*TASK*
Read the kubewarden-controller issue below and answer these questions in full sentences.
1. What do the controller charts use to create the certs on install?
2. Which path does the debug output give after "CHART PATH:"?
3. How many resources are being created according to the "client.go:122" line?

*EXCERPT TO READ*
Closed viccuad closed 2 years ago
I think the problem is that helm install --wait kubewarden-controller
doesn't wait for the ready probe, or the ready probe signals OK before the kubewarden-controller has had time to setup the webhooks (since on install, the controller charts creates the certs via cert-manager, and then registers itself in the admission controller). Hence, on first run, the controller is not ready to instantiate the default
PolicyServer:
$ helm install --wait -n kubewarden kubewarden-controller kubewarden/kubewarden-controller --debug
install.go:173: [debug] Original chart version: ""
install.go:190: [debug] CHART PATH: /home/vic/.cache/helm/repository/kubewarden-controller-0.3.3.tgz
client.go:122: [debug] creating 23 resource(s)

*EXCERPTED RECORDS*
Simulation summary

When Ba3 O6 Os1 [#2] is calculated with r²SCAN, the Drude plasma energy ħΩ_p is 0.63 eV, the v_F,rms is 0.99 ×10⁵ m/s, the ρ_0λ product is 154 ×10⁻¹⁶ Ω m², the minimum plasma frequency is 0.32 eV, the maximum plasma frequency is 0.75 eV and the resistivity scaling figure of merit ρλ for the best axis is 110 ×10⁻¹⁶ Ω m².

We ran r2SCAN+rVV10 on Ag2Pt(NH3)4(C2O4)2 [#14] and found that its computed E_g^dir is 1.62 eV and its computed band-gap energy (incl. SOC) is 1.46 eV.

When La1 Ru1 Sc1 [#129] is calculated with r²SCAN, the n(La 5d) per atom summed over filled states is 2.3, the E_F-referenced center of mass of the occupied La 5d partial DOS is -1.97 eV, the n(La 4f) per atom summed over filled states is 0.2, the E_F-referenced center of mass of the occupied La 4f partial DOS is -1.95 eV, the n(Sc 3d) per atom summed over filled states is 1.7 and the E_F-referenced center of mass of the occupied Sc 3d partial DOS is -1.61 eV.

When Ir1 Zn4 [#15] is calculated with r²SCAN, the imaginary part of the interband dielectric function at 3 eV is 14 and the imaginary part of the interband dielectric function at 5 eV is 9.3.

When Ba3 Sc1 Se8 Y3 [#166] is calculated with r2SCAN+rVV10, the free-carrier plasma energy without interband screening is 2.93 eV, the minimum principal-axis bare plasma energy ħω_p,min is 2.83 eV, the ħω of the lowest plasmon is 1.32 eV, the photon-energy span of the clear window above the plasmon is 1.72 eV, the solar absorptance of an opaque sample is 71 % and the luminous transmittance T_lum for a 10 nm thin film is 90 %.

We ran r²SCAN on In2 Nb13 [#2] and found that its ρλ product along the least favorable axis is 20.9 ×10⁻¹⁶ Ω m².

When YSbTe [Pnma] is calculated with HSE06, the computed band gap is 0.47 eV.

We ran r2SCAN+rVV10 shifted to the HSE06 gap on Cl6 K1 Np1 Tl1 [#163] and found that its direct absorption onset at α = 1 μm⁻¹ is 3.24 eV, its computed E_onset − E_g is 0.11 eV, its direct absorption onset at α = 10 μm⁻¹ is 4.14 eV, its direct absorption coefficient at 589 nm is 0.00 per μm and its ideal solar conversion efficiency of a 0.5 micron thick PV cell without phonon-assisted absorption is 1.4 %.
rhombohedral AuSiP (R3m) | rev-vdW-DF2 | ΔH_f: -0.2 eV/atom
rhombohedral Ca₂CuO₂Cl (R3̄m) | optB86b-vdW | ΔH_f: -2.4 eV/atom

--

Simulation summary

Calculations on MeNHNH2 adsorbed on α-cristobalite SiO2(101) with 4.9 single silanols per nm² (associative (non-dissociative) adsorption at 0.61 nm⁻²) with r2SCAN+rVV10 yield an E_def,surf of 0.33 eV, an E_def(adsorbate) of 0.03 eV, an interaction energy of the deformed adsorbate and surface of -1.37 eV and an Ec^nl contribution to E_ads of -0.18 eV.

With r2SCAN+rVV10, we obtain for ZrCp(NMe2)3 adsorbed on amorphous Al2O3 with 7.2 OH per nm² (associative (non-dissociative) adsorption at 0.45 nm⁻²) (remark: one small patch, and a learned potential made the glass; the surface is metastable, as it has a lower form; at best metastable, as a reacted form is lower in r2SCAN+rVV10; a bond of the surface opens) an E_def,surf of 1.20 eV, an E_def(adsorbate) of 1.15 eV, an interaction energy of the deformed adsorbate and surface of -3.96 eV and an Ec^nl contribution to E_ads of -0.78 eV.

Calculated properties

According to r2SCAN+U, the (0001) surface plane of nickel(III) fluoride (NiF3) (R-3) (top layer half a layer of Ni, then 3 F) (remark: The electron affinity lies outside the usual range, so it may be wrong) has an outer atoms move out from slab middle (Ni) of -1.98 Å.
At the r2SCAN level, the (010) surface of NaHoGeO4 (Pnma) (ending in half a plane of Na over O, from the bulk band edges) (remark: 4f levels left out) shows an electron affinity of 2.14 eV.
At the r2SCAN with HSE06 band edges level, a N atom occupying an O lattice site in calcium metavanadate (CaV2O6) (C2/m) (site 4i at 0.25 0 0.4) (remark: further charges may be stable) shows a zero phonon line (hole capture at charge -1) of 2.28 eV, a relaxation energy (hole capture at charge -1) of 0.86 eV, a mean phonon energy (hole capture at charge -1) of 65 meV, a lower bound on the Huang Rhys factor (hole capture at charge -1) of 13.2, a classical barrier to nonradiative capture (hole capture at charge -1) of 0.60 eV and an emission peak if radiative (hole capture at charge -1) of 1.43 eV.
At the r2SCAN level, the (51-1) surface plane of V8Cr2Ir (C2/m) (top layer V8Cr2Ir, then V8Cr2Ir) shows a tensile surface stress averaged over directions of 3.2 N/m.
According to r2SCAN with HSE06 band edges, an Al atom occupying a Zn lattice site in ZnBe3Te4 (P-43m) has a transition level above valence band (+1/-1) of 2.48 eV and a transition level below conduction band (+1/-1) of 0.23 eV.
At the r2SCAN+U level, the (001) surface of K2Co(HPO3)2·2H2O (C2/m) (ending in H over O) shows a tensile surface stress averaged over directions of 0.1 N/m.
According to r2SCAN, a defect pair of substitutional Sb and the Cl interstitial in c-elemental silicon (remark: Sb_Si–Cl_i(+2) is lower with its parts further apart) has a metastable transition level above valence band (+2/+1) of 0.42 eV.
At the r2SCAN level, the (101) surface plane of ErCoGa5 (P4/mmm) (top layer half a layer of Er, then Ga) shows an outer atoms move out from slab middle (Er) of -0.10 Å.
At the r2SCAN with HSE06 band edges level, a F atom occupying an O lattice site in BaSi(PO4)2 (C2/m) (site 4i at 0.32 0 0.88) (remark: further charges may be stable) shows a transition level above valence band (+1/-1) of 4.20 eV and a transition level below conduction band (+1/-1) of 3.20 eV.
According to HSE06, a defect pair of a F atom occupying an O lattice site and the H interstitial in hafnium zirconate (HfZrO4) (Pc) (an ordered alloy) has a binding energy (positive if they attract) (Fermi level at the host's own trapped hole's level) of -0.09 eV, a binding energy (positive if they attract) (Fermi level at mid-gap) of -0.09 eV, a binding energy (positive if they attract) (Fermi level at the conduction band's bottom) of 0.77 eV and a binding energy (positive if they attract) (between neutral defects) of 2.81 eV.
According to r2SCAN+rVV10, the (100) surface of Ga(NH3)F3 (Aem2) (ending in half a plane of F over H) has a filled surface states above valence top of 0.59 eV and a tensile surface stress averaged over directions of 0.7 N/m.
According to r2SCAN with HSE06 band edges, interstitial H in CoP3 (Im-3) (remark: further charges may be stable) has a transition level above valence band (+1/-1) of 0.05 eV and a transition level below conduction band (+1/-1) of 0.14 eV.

--

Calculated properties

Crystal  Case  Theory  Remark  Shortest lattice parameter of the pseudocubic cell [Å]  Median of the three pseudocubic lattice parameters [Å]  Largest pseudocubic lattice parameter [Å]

*ANSWER FOR THE TASK*
1. The controller charts create the certs via cert-manager.
2. The debug output gives the path /home/vic/.cache/helm/repository/kubewarden-controller-0.3.3.tgz.
3. According to that line, 23 resources are being created.